Use this example when:
- you already have image arrays in a Ray dataset,
- you want one TIFF per row,
- or you want to export masks, patches, or derived images for later inspection.
Why This Approach
VipsTiffDatasink wraps pyvips inside a Ray datasink so dataset rows can be written directly to TIFF.
This is useful when your pipeline already lives in Ray and the natural output is a directory of images rather than another Parquet table.
Example
from ray.data.expressions import col
from ratiopath.ray import read_slides
from ratiopath.ray.datasource import VipsTiffDatasink
from ratiopath.tiling import grid_tiles, read_slide_tiles
from ratiopath.tiling.utils import row_hash
def expand_tiles(row: dict[str, object]) -> list[dict[str, object]]:
return [
{
"path": row["path"],
"slide_id": row["id"],
"tile_x": x,
"tile_y": y,
"level": row["level"],
"tile_extent_x": row["tile_extent_x"],
"tile_extent_y": row["tile_extent_y"],
}
for x, y in grid_tiles(
slide_extent=(row["extent_x"], row["extent_y"]),
tile_extent=(row["tile_extent_x"], row["tile_extent_y"]),
stride=(row["stride_x"], row["stride_y"]),
last="keep",
)
]
slides = read_slides("data", mpp=0.5, tile_extent=512, stride=512).map(row_hash)
tiles = slides.flat_map(expand_tiles).limit(32)
tiles_with_pixels = tiles.with_column(
"tile",
read_slide_tiles(
col("path"),
col("tile_x"),
col("tile_y"),
col("tile_extent_x"),
col("tile_extent_y"),
col("level"),
),
)
tiles_with_pixels.write_datasink(
VipsTiffDatasink(
path="tile_tiffs",
data_column="tile",
default_options={
"compression": "lzw",
"tile": True,
"bigtiff": True,
},
)
)
Under the hood
VipsTiffDatasink expects a column containing NumPy arrays.

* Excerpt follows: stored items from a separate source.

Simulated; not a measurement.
{"formula": "InAlSe2", "space_group": "C2/c", "property": "Seebeck coefficient against doping and temperature", "of": {"carriers": "electrons"}, "method": {"name": "Boltzmann equation at a constant relaxation time, on HSE06's bands with spin–orbit coupling, as our own script fitted them to its levels and r²SCAN's", "program": "The DFT code and BoltzTraP2 26.3.1", "known_error": "In our tests on 16 doped crystals with gaps under 1 eV in r²SCAN, it missed 66 measured coefficients by 20 μV/K in the median, and nine in ten by under 70."}, "notes": ["BoltzTraP2 interpolated the bands from 422 k-points that symmetry leaves distinct, and misses further points near the edges by about 1 meV.", "The undoped values hang on the gap, and the coefficient above all on the assumption that electrons and holes have the same relaxation time. At 300 and 600 K they hold only for a perfect crystal, since a real one's defects can outnumber so few carriers. At 300 K the coefficient can be tens of μV/K off, since the sums count no state over 18 kT from the Fermi level.", "Each mass is that of one parabolic band with as many electrons and the same conductivity or Seebeck coefficient. Those are of the electrons alone, and count the undoped crystal's own among them.", "The values without an axis are for grains of all orientations side by side. In so low a symmetry the axes are the conductivity's principal ones, which are found anew at each doping and temperature.", "While one sign of carrier conducts, the coefficient depends on how the relaxation time changes with energy, and not on its length. The second set of values has scattering in proportion to the density of states, which in doped crystals missed measurements by more, nearly always falling short, and sometimes had the wrong sign.", "Doping only moves the Fermi level in the static crystal's bands, which is crude at 10²¹ per cm³. Phonon drag and polarons are left out, and whether the crystal can be so doped or so heated isn't calculated."], "caution": "Some of these results are doubtful; see the notes after them.", "values": {"net_doping_per_cm3": [1e+18, 1e+19, 1e+20, 1e+21], "seebeck_coefficient_microvolt_per_K": {"300 K": [-332, -152, -46, null], "600 K": [-419, -236, -91, null], "900 K": [-235, -286, -131, null]}, "seebeck_coefficient_with_scattering_by_density_of_states_microvolt_per_K": {"300 K": [-282, -110, -21, null], "600 K": [-368, -182, -46, null], "900 K": [-319, -228, -72, null]}, "seebeck_coefficient_by_axis_microvolt_per_K": {"best conducting": {"300 K": [-334, -153, -48, null], "600 K": [-427, -239, -94, null], "900 K": [-367, -295, -135, null]}, "second": {"300 K": [-329, -148, -41, null], "600 K": [-403, -228, -82, null], "900 K": [-56, -266, -120, null]}, "third": {"300 K": [-331, -150, -43, null], "600 K": [-406, -231, -85, null], "900 K": [-61, -271, -124, null]}}, "conductivity_over_relaxation_time_1e18_per_ohm_m_s": {"300 K": [0.12, 1.1, 10, null], "600 K": [0.11, 1.1, 10, null], "900 K": [0.23, 1.1, 10, null]}, "conductivity_over_relaxation_time_by_axis_1e18_per_ohm_m_s": {"best conducting": {"300 K": [0.22, 2.2, 21, null], "600 K": [0.22, 2.1, 21, null], "900 K": [0.4, 2.1, 20, null]}, "second": {"300 K": [0.067, 0.65, 5.2, null], "600 K": [0.063, 0.6, 5.1, null], "900 K": [0.15, 0.57, 4.9, null]}, "third": {"300 K": [0.061, 0.59, 5.0, null], "600 K": [0.058, 0.56, 4.9, null], "900 K": [0.14, 0.54, 4.7, null]}}, "undoped_seebeck_coefficient_microvolt_per_K": {"300 K": -239, "600 K": -126, "900 K": -96}, "undoped_seebeck_coefficient_with_scattering_by_density_of_states_microvolt_per_K": {"300 K": -720, "600 K": -400, "900 K": -290}, "undoped_seebeck_coefficient_by_axis_microvolt_per_K": {"best conducting": {"300 K": -698, "600 K": -406, "900 K": -315}, "second": {"300 K": 165, "600 K": 135, "900 K": 125}, "third": {"300 K": 202, "600 K": 146, "900 K": 121}}, "undoped_conductivity_over_relaxation_time_1e18_per_ohm_m_s": {"300 K": 2.7e-05, "600 K": 0.017, "900 K": 0.19}, "undoped_conductivity_over_relaxation_time_by_axis_1e18_per_ohm_m_s": {"best conducting": {"300 K": 3.9e-05, "600 K": 0.025, "900 K": 0.29}, "second": {"300 K": 2.2e-05, "600 K": 0.013, "900 K": 0.15}, "third": {"300 K": 2e-05, "600 K": 0.013, "900 K": 0.14}}, "undoped_carriers_of_each_sign_per_cm3": {"300 K": 140000000000000.0, "600 K": 9.6e+16, "900 K": 1.1e+18}, "fermi_level_above_the_conduction_band_bottom_eV": {"300 K": [-0.03, 0.05, 0.25, null], "600 K": [-0.12, 0.01, 0.24, null], "900 K": [-0.19, -0.05, 0.21, null]}, "conductivity_mass_in_electron_masses": {"300 K": [0.24, 0.25, 0.27, null], "600 K": [0.25, 0.26, 0.28, null], "900 K": [0.26, 0.27, 0.28, null]}, "seebeck_mass_in_electron_masses": {"300 K": [0.28, 0.29, 0.33, null], "600 K": [0.3, 0.3, 0.35, null], "900 K": [0.32, 0.32, 0.36, null]}, "highest_power_factor_over_relaxation_time_1e10_W_per_m_K2_s": {"300 K": 2.7, "600 K": 9.4, "900 K": 19}, "doping_at_that_power_factor_per_cm3": {"300 K": 1e+19, "600 K": 4e+20, "900 K": 3e+20}, "seebeck_coefficient_at_that_power_factor_microvolt_per_K": {"300 K": -129, "600 K": -53, "900 K": -81}, "with_a_coefficient_of_at_least_100_microvolt_per_K": {"highest_power_factor_over_relaxation_time_1e10_W_per_m_K2_s": {"600 K": 8.3, "900 K": 18}, "doping_at_that_power_factor_per_cm3": {"600 K": 8e+19, "900 K": 2e+20}, "seebeck_coefficient_at_that_power_factor_microvolt_per_K": {"600 K": -101, "900 K": -100}}, "gap_of_these_bands_eV": 0.56}, "structure": {"cell": {"a": 10.271, "b": 8.304, "c": 6.141, "beta": 126.98}, "sites": [["In", "4e", 0, 0.0572, 0.25], ["Al", "4e", 0, 0.5076, 0.25], ["Se", "8f", 0.1588, 0.3426, 0.6525]], "relaxed_in": "r²SCAN+rVV10", "starting_structure": "a calculated one from the Alexandria database"}, "ground_state": {"method": "r²SCAN+rVV10", "program": "dft", "energy_above_hull_meV_per_atom": 43, "magnetic_order": "none"}, "notes_on_the_results": {"notes": ["The bands are r²SCAN's, corrected by a fit to HSE06's own levels at 49 k-points. Near the edges the fit misses a point that is left out of it by about 1 meV, on average.", "The bands have a gap of 0.56 eV, against a gap of 0.37 eV in r²SCAN with spin–orbit coupling. HSE06 was made self-consistent on a thin k-mesh, which can widen a narrow gap by about 0.05 eV.", "Within 0.3 eV of their bottom, the conduction bands have minima at the zone-boundary point k = (0, 1, 0) (one valley). Here k is in the reciprocal axes of the conventional cell. Valleys with a barrier of under 15 meV between them count as one.", "The undoped crystal's own electrons and holes change the coefficient by 10 μV/K or more up to 10¹⁸ per cm³ at 900 K, and the second set's often at heavier doping and lower temperature too. Those values hang on the gap, and on giving electrons and holes the same relaxation time.", "A null Seebeck coefficient at one doping is where the Fermi level would lie over 0.5 eV beyond the gap, which wasn't calculated.", "The highest power factor is sought among the dopings of 10¹⁷ to 10²¹ per cm³ that give the coefficient the carriers' own sign, and leave the Fermi level within 0.5 eV of the gap. At 600 K it is still rising at one of those limits. At 600 and 900 K its coefficient is under 100 μV/K in size, so the carriers' own conduction of heat would leave a poor thermoelectric.", "The remaining notes are on the crystal's structure and ground state.", "The crystal lies 43 meV per atom above another structure of this formula, one from OQMD in space group I4/mcm.", "In r²SCAN+rVV10, a gap as narrow as this crystal's is often half the real one, or less."]}, "run_times": {"this_property": ["r²SCAN single point, 2 runs (8 atoms): 7 s (45 k-points) and 14 s (192 k-points) on 4 vCPUs (AMD EPYC).", "r²SCAN single point with band energies (8 atoms, 108 k-points, bands at 186 k-points): 8 s on 16 vCPUs (AMD EPYC).", "r²SCAN single point with band energies (8 atoms, 108 k-points, bands at 15 k-points): 9 s on 4 vCPUs (AMD EPYC).", "r²SCAN+SOC single point with band energies, 8 runs (8 atoms, 100 k-points): from 6 s (bands at 21 k-points) to 74 s (bands at 104 k-points) on 16 vCPUs, summing to 3.5 min.", "Gaussian-process model of a hybrid's correction to the bands, 3 runs: 1 s each on 4 vCPUs (AMD EPYC), summing to 3 s.", "HSE06+SOC single point with band energies, 2 runs (8 atoms, 18 k-points, light settings): 44 s (bands at 23 k-points) and 1.9 min (bands at 18 k-points) on 16 vCPUs.", "BoltzTraP2, band interpolation and Boltzmann transport (8 atoms, 3 bands, 422 irreducible k-points): 12 s on 4 vCPUs (AMD EPYC).", "BoltzTraP2, band interpolation and search for valleys (8 atoms, 3 bands, 422 irreducible k-points): 10 s on 4 vCPUs (AMD EPYC).", "Together these used 1.8 vCPU-hours."]}}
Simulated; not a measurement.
{"formula": "Y2Ni7Al12", "space_group": "P-6", "property": "electric field gradients and quadrupole couplings", "method": {"name": "r²SCAN", "program": "our DFT code", "known_error": "In our tests on 74 crystals, 83 quadrupole couplings of various elements lay typically 10% from the measured ones, and within 25% four times in five, though small ones can be far off."}, "notes": ["The gradients are for atoms at rest. Vzz is the tensor's principal value of largest size. A coupling is the size of eQVzz/h, for the isotope's tabulated quadrupole moment Q (Stone, IAEA, INDC(NDS)-0833, 2021). A site's number counts its element's sites in the structure's order."], "caution": "Some of these results are doubtful; see the notes after them.", "structure": {"cell": {"a": 9.432, "c": 4.015}, "sites": [["Y", "1a", 0, 0, 0], ["Y", "1d", "1/3", "2/3", 0.5], ["Ni", "1e", "2/3", "1/3", 0], ["Ni", "3j", 0.0151, 0.4578, 0], ["Ni", "3k", 0.2496, 0.2427, 0.5], ["Al", "3j", 0.1512, 0.7627, 0], ["Al", "3j", 0.3787, 0.2072, 0], ["Al", "3k", 0.017, 0.2778, 0.5], ["Al", "3k", 0.5474, 0.4161, 0.5]], "relaxed_in": "r²SCAN", "starting_structure": "a guess, made by putting other elements into a known structure and scaling its cell"}, "values": {"sites": {"Y1": {"Vzz_1e21_V_per_m2": -1.03, "asymmetry": 0.0}, "Y2": {"Vzz_1e21_V_per_m2": -4.68, "asymmetry": 0.0}, "Ni1": {"Vzz_1e21_V_per_m2": null}, "Ni2": {"Vzz_1e21_V_per_m2": 1.67, "asymmetry": 0.21, "isotope": "61Ni", "quadrupole_coupling_size_MHz": 6.53, "highest_NQR_line_MHz": 3.29}, "Ni3": {"Vzz_1e21_V_per_m2": 1.99, "asymmetry": 0.19, "isotope": "61Ni", "quadrupole_coupling_size_MHz": 7.8, "highest_NQR_line_MHz": 3.92}, "Al1": {"Vzz_1e21_V_per_m2": 0.55, "asymmetry": 0.63, "Vzz_axis": "at right angles to c (towards a neighbouring Ni)", "isotope": "27Al", "quadrupole_coupling_size_MHz": 1.94, "highest_NQR_line_MHz": 0.546}, "Al2": {"Vzz_1e21_V_per_m2": 1.44, "asymmetry": 0.82, "Vzz_axis": "at right angles to c", "isotope": "27Al", "quadrupole_coupling_size_MHz": 5.11, "highest_NQR_line_MHz": 1.39}, "Al3": {"Vzz_1e21_V_per_m2": -1.4, "asymmetry": 0.83, "Vzz_axis": "at right angles to c (towards a neighbouring Al)", "isotope": "27Al", "quadrupole_coupling_size_MHz": 4.97, "highest_NQR_line_MHz": 1.35}, "Al4": {"Vzz_1e21_V_per_m2": -1.5, "asymmetry": 0.58, "Vzz_axis": "along c", "isotope": "27Al", "quadrupole_coupling_size_MHz": 5.3, "highest_NQR_line_MHz": 1.5}}}, "ground_state": {"method": "r²SCAN", "program": "our DFT code", "energy_above_hull_meV_per_atom": 45, "magnetic_order": "none"}, "notes_on_the_results": {"notes": ["In 10²¹ V/m², Vzz comes out as −0.37 (asymmetry 0.00) at Ni1. That isn't given as a value, since it changes much with the k-points.", "At Al1, a coarser mesh of k-points changes the gradient by 5%.", "By Löwdin's projections, Al2's p orbital along the axis of Vzz holds 0.77 electrons, and the two across it 0.81 each on average; Al3's p orbital along the axis of Vzz holds 0.87 electrons, and the two across it 0.79 each on average; Al4's p orbital along the axis of Vzz holds 0.82 electrons, and the two across it 0.73 each on average. These counts move charge from anions to cations, so they compare only between sites with like neighbours, and to about 0.03 electron. In our tests an imbalance of under 0.2 electron followed the gradient poorly.", "The gradient at Ni2 and Ni3 is less sure than the known error says. In our repeats of gradients over 0.3 × 10²¹ V/m² that passed our other checks, our DFT code's and VASP's sizes differed by over a quarter at 17 of 48 sites of Ni and 12 of 44 of Ir, against 4% of all others.", "At Y1, Y2, Ni2 and Ni3, a coarser mesh of k-points may change the gradient by up to a quarter, or by 0.04 × 10²¹ V/m² where it is small.", "Where the asymmetry is near 1, Vzz's sign and axis say little."]}, "run_times": {"this_property": ["Our DFT code, r²SCAN single point with electric field gradients, 2 runs (21 atoms): 21 s (324 k-points) and 38 s (784 k-points) on 16 vCPUs (Intel Xeon).", "Our DFT code, r²SCAN single point (21 atoms, 324 k-points): 38 s on 16 vCPUs (Intel Xeon).", "Together these used 26 vCPU-minutes."]}}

[-4.012, 6.018, -2.588], [-4.012, 10.03, -2.588], [-4.012, 14.041, -2.588], [0.0, 2.006, -2.588], [0.0, 6.018, -2.588], [0.0, 12.035, -1.294], [-4.012, 8.024, -1.294], [-4.012, 12.035, -1.294], [0.0, 0.0, -1.294], [0.0, 4.012, -1.294], [0.0, 8.024, -1.294], [-2.006, 12.035, 0.0], [-6.018, 8.024, 0.0], [2.006, 4.012, 0.0], [2.006, 8.024, 0.0], [-2.006, 4.012, 0.0], [-2.006, 8.024, 0.0], [-2.006, 10.03, 1.552], [-6.018, 6.018, 1.552], [-6.018, 10.03, 1.552], [2.006, 6.018, 1.552], [2.006, 10.03, 1.552], [-2.006, 6.018, 1.552], [0.0, 10.03, 3.104], [-4.012, 6.018, 3.104], [-4.012, 10.03, 3.104], [-4.012, 14.041, 3.104], [0.0, 2.006, 3.104], [0.0, 6.018, 3.104], [0.0, 12.035, 4.398], [-4.012, 8.024, 4.398], [-4.012, 12.035, 4.398], [0.0, 0.0, 4.398], [0.0, 4.012, 4.398], [0.0, 8.024, 4.398], [-2.01, 11.976, 5.722], [-6.01, 7.966, 5.662], [2.008, 4.033, 5.647], [1.995, 8.044, 5.678], [-1.996, 4.031, 5.73], [-2.006, 8.07, 5.736], [-5.971, 10.018, 7.104], [1.959, 6.028, 7.2], [-6.005, 5.972, 7.237], [1.874, 10.025, 7.283], [-1.999, 6.068, 7.29], [-1.926, 10.028, 7.418], [0.056, 1.885, 8.601], [-4.061, 13.992, 8.733], [-4.021, 5.959, 8.844], [-4.131, 9.982, 8.821], [0.048, 5.951, 8.86], [0.042, 9.85, 8.99], [-0.043, 3.81, 9.904], [-7.983, 8.001, 9.947], [-4.177, 7.953, 10.09], [0.049, 11.915, 10.079], [-4.174, 12.03, 10.067], [0.814, 6.846, 10.951], [-2.13, 11.742, 11.281], [-6.192, 7.164, 11.341], [1.78, 4.201, 11.361], [-1.877, 4.126, 11.362], [2.435, 8.482, 11.505], [-2.756, 8.435, 11.85], [-0.715, 7.715, 12.504], [-1.414, 2.467, 13.052], [-3.33, 10.526, 13.091], [-2.171, 13.327, 13.091], [-0.198, 5.194, 13.105], [-7.765, 7.981, 13.13], [-6.482, 10.59, 13.142], [-4.805, 8.0, 13.179], [-0.367, 8.718, 14.317], [-3.053, 3.386, 14.473], [-3.741, 14.138, 14.459], [1.089, 9.643, 14.486], [-4.628, 6.093, 14.439], [-0.538, 12.368, 14.475], [1.335, 6.112, 14.483], [-5.011, 11.508, 14.498], [1.467, 4.367, 14.499], [-1.96, 11.458, 14.514], [-3.565, 12.393, 14.53], [2.768, 7.004, 14.532], [-1.849, 9.694, 14.542], [-1.735, 6.07, 14.548], [-1.645, 4.33, 14.531], [-0.236, 6.946, 14.532], [2.613, 8.738, 14.556], [-3.228, 7.036, 14.559], [-0.012, 3.434, 14.575], [-3.292, 8.802, 14.616], [-4.905, 9.715, 14.619], [0.087, 1.636, 14.648], [-6.351, 8.784, 14.666], [-6.242, 7.005, 14.67], [1.197, 7.864, 16.084], [-5.128, 13.233, 16.08], [-1.783, 7.872, 16.084], [-0.46, 10.586, 16.114], [-3.182, 5.217, 16.085], [-0.127, 5.18, 16.125], [-1.49, 2.526, 16.126], [-2.107, 13.221, 16.128], [-3.432, 10.579, 16.135], [-6.483, 10.553, 16.142], [-7.841, 7.865, 16.165], [-4.78, 7.876, 16.176], [1.066, 9.647, 17.685], [2.74, 6.977, 17.684], [-3.598, 12.331, 17.681], [-1.927, 9.646, 17.681], [-0.26, 6.96, 17.678], [1.397, 4.301, 17.693], [-4.932, 9.651, 17.696], [-3.267, 6.971, 17.681], [-1.596, 4.294, 17.682], [0.074, 1.621, 17.694], [-6.275, 6.978, 17.701], [-0.597, 12.313, 17.671], [1.205, 7.873, 18.314], [-5.146, 13.226, 18.327], [-3.472, 10.549, 18.348], [-1.795, 7.872, 18.317], [-0.131, 5.195, 18.338], [-6.485, 10.548, 18.356], [-4.804, 7.875, 18.368], [-3.14, 5.196, 18.322], [-1.471, 2.52, 18.34], [-7.824, 7.867, 18.363], [-2.134, 13.227, 18.341], [-0.464, 10.547, 18.317], [1.071, 9.639, 19.903], [2.737, 6.962, 19.91], [-3.613, 12.319, 19.908], [-1.935, 9.636, 19.903], [-0.262, 6.966, 19.899], [1.406, 4.294, 19.906], [-4.944, 9.646, 19.923], [-3.27, 6.966, 19.905], [-1.607, 4.298, 19.905], [0.062, 1.624, 19.922], [-6.279, 6.964, 19.921], [-0.597, 12.316, 19.911], [-0.386, 8.751, 21.473], [1.286, 6.08, 21.484], [-5.064, 11.427, 21.478], [-3.39, 8.751, 21.479], [-1.721, 6.075, 21.477], [-0.052, 3.402, 21.482], [-6.402, 8.753, 21.48], [-4.726, 6.074, 21.478], [-3.06, 3.401, 21.474], [2.622, 8.751, 21.482], [-3.729, 14.102, 21.478], [-2.054, 11.425, 21.478], [1.17, 7.857, 21.476], [-5.181, 13.206, 21.48], [-3.507, 10.531, 21.482], [-1.836, 7.854, 21.473], [-0.165, 5.181, 21.479], [-6.519, 10.531, 21.487], [-4.844, 7.857, 21.487], [-3.175, 5.182, 21.478], [-1.507, 2.507, 21.479], [-7.858, 7.856, 21.48], [-2.172, 13.203, 21.478], [-0.501, 10.531, 21.47], [1.062, 9.65, 23.055], [2.742, 6.97, 23.053], [-3.612, 12.322, 23.056], [-1.938, 9.644, 23.056], [-0.27, 6.976, 23.054], [1.403, 4.297, 23.054], [-4.948, 9.648, 23.061], [-3.276, 6.974, 23.052], [-1.607, 4.298, 23.054], [0.065, 1.62, 23.056], [-6.285, 6.974, 23.054], [-0.601, 12.317, 23.054], [1.208, 7.874, 24.614], [-5.144, 13.223, 24.613], [-3.472, 10.549, 24.618], [-1.802, 7.875, 24.616], [-0.13, 5.2, 24.614], [-6.482, 10.55, 24.615], [-4.81, 7.875, 24.617], [-3.137, 5.198, 24.616], [-1.465, 2.525, 24.615], [-7.819, 7.875, 24.613], [-2.135, 13.224, 24.614], [-0.463, 10.548, 24.617], [1.073, 9.648, 25.274], [2.741, 6.976, 25.274], [-3.609, 12.326, 25.276], [-1.937, 9.649, 25.277], [-0.266, 6.974, 25.274], [1.405, 4.303, 25.274], [-4.946, 9.65, 25.274], [-3.274, 6.974, 25.276], [-1.603, 4.3, 25.275], [0.068, 1.625, 25.272], [-6.283, 6.976, 25.273], [-0.599, 12.326, 25.277], [1.211, 7.882, 26.836], [-5.139, 13.228, 26.835], [-3.469, 10.556, 26.84], [-1.799, 7.882, 26.84], [-0.13, 5.208, 26.835], [-6.481, 10.555, 26.84], [-4.801, 7.875, 26.838], [-3.134, 5.206, 26.834], [-1.468, 2.531, 26.838], [-7.816, 7.878, 26.836], [-2.133, 13.23, 26.834], [-0.464, 10.553, 26.838], [1.107, 9.67, 28.418], [2.779, 6.991, 28.408], [-3.57, 12.342, 28.413], [-1.9, 9.668, 28.423], [-0.227, 6.99, 28.411], [1.443, 4.319, 28.406], [-4.909, 9.669, 28.408], [-3.236, 6.992, 28.413], [-1.567, 4.32, 28.413], [0.104, 1.645, 28.407], [-6.246, 6.995, 28.406], [-0.563, 12.342, 28.416], [-0.344, 8.769, 28.414], [1.328, 6.094, 28.413], [-5.025, 11.446, 28.405], [-3.352, 8.771, 28.411], [-1.68, 6.096, 28.416], [-0.01, 3.423, 28.413], [-6.362, 8.773, 28.406], [-4.689, 6.097, 28.415], [-3.019, 3.422, 28.413], [2.665, 8.77, 28.412], [-3.687, 14.121, 28.41], [-2.015, 11.446, 28.411], [1.204, 7.886, 29.975], [-5.14, 13.219, 29.973], [-3.47, 10.555, 29.987], [-1.798, 7.874, 29.983], [-0.125, 5.203, 29.98], [-6.48, 10.559, 29.98], [-4.805, 7.88, 29.975], [-3.138, 5.2, 29.986], [-1.472, 2.537, 29.982], [-7.816, 7.884, 29.966], [-2.129, 13.224, 29.977], [-0.466, 10.556, 29.992], [1.067, 9.647, 31.57], [2.749, 6.977, 31.532], [-3.605, 12.322, 31.565], [-1.936, 9.646, 31.574], [-0.263, 6.971, 31.55], [1.407, 4.3, 31.561], [-4.939, 9.654, 31.547], [-3.278, 6.975, 31.551], [-1.604, 4.302, 31.565], [0.067, 1.634, 31.54], [-6.282, 6.984, 31.535], [-0.597, 12.325, 31.567], [1.201, 7.858, 32.206], [-5.139, 13.224, 32.205], [-3.472, 10.544, 32.201], [-1.803, 7.862, 32.214], [-0.137, 5.198, 32.21], [-6.481, 10.547, 32.205], [-4.812, 7.882, 32.204], [-3.145, 5.208, 32.21], [-1.469, 2.526, 32.202], [-7.829, 7.876, 32.187], [-2.144, 13.23, 32.203], [-0.468, 10.544, 32.21]]}}], "notes_on_the_results": {"notes": ["in cell 2 the two interfaces together are rich in the semiconductor's anions, as the search could choose among a face's endings and add atoms; a real contact with fewer to draw on could have another barrier", "the search could add or remove atoms at the chemical potentials given, as if from a reservoir, and the interface energy includes what that gained; had the two crystals been their only source, with pure elements left over or the alloy's proportions shifted, the same cells would give 2.23 J/m², or less if those elements reacted in turn", "along (001) this ordered alloy is a stack of pure planes, and the search tried only three of each face's four endings, so which parent compound's layer meets the contact, and a surplus of up to a plane, may come from that limit or from only a slight preference"]}, "run_times": ["structure search with the learned potential PET-MAD, 2 runs (357 to 405 atoms): 2,369 to 2,792 s each on 16 vCPUs (AMD EPYC).", "r²SCAN relaxation in our DFT code, 2 runs (357 to 405 atoms): 342 to 565 s each on 60 vCPUs (Intel Xeon).", "r²SCAN single point in our DFT code (405 atoms): 868 s on 60 vCPUs (AMD EPYC).", "r²SCAN single point in our DFT code (357 atoms): 550 s on 60 vCPUs (AMD EPYC)."]}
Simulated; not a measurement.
{"formula": "CoPt2", "space_group": "Cm", "property": "plasma frequency and Fermi velocity", "method": {"name": "r²SCAN", "program": "The DFT code and BoltzTraP2 26.3.1", "known_error": "In our tests on 28 metals, its plasma frequencies missed the measured ones by 13% in the median and were mostly too high, most of all in the magnets Fe and FeSn, at 1.7 and 2.6 times the measured."}, "notes": ["BoltzTraP2 interpolated the bands from 1828 irreducible k-points. The sums over the Fermi surface are at 300 K, without spin–orbit coupling. The plasma frequency is Drude's, unscreened. All electrons are taken to have one mean free path λ, which isn't calculated. Correlations that make electrons heavier are left out.", "These are the figures of the magnetic order that is given, and can change much with that order.", "The remaining notes are on the crystal's structure and ground state.", "r²SCAN puts the magnetic metals Cr, Fe and Co too low in energy beside many of their compounds, so one that has been made can seem unstable, most of all where that element is among its competing phases.", "r²SCAN can give a metal moments that are too large, or that the real one lacks, and can choose the wrong order."], "caution": "The crystal's structure or ground state is in some doubt; see the notes after the results.", "values": {"plasma_frequency_eV": 5.63, "rms_fermi_velocity_1e5_m_per_s": 4.9, "resistivity_times_mean_free_path_1e-16_ohm_m2": 9.35, "lowest_plasma_frequency_eV": 4.26, "highest_plasma_frequency_eV": 6.81, "resistivity_times_mean_free_path_along_best_axis_1e-16_ohm_m2": 5.91, "resistivity_times_mean_free_path_along_worst_axis_1e-16_ohm_m2": 18.0, "spin_polarisation_of_current_percent": 45}, "structure": {"cell": {"a": 10.127, "b": 2.722, "c": 6.397, "beta": 104.86}, "sites": [["Co", "2a", 0, 0, 0], ["Co", "2a", 0.3345, 0, 0.6697], ["Pt", "2a", 0.0464, 0, 0.6259], ["Pt", "2a", 0.3946, 0, 0.2744], ["Pt", "2a", 0.6711, 0, 0.3442], ["Pt", "2a", 0.7287, 0, 0.9405]], "relaxed_in": "r²SCAN", "starting_structure": "a calculated one from the Alexandria database"}, "ground_state": {"method": "r²SCAN", "program": "dft", "energy_above_hull_meV_per_atom": 101, "magnetic_order": "ferromagnetic"}, "notes_on_the_results": {"notes": ["The plasma frequency is 6.81 eV along b, 5.55 at 20° from [101] and 4.26 at 6° from [10−1], with a root mean square of 5.63.", "The resistivity times λ is 5.91 × 10⁻¹⁶ Ω m² along b, 10.4 at 20° from [101] and 18.0 at 6° from [10−1], with a harmonic mean of 9.35.", "The mean plasma frequency is 4.80 eV for the majority spin and 2.95 eV for the minority spin, which add in squares. In these sums the two spins have 0.20 and 0.52 states per eV and atom, with root-mean-square velocities of 7.86 and 3.03 × 10⁵ m/s. With one relaxation time, the current's spin polarisation is 45%, in favour of the majority spin.", "The remaining notes are on the crystal's structure and ground state.", "The crystal lies 101 meV per atom above another structure of this formula, one from Alexandria in space group I4/mmm."]}, "run_times": {"this_property": ["r²SCAN single point with band energies, 9 runs (6 atoms, 1,120 k-points, spin-polarised): from 57 s to 2.4 min (both of those: bands at 320 k-points) on 16 vCPUs (Intel Xeon), summing to 13 min.", "BoltzTraP2, band interpolation and Boltzmann transport, 3 runs (6 atoms, 17 bands): from 29 s (706 irreducible k-points) to 49 s (1,828 irreducible k-points) on 4 vCPUs (AMD EPYC), summing to 1.8 min.", "Together these used 3.5 vCPU-hours."]}}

For each row, it converts that array into a pyvips.Image and writes a TIFF buffer with the options you provide.
This keeps export inside the distributed pipeline instead of forcing a manual collect-and-save step on the driver.
When This Is Better Than Parquet
Use TIFF export when:
- another tool expects image files,
- you want to inspect outputs visually,
- or you are exporting masks or derived rasters rather than metadata.
Use Parquet when:
- the output is mostly scalar metadata,
- you want efficient downstream filtering and joins,
- or the image pixels are only an intermediate step.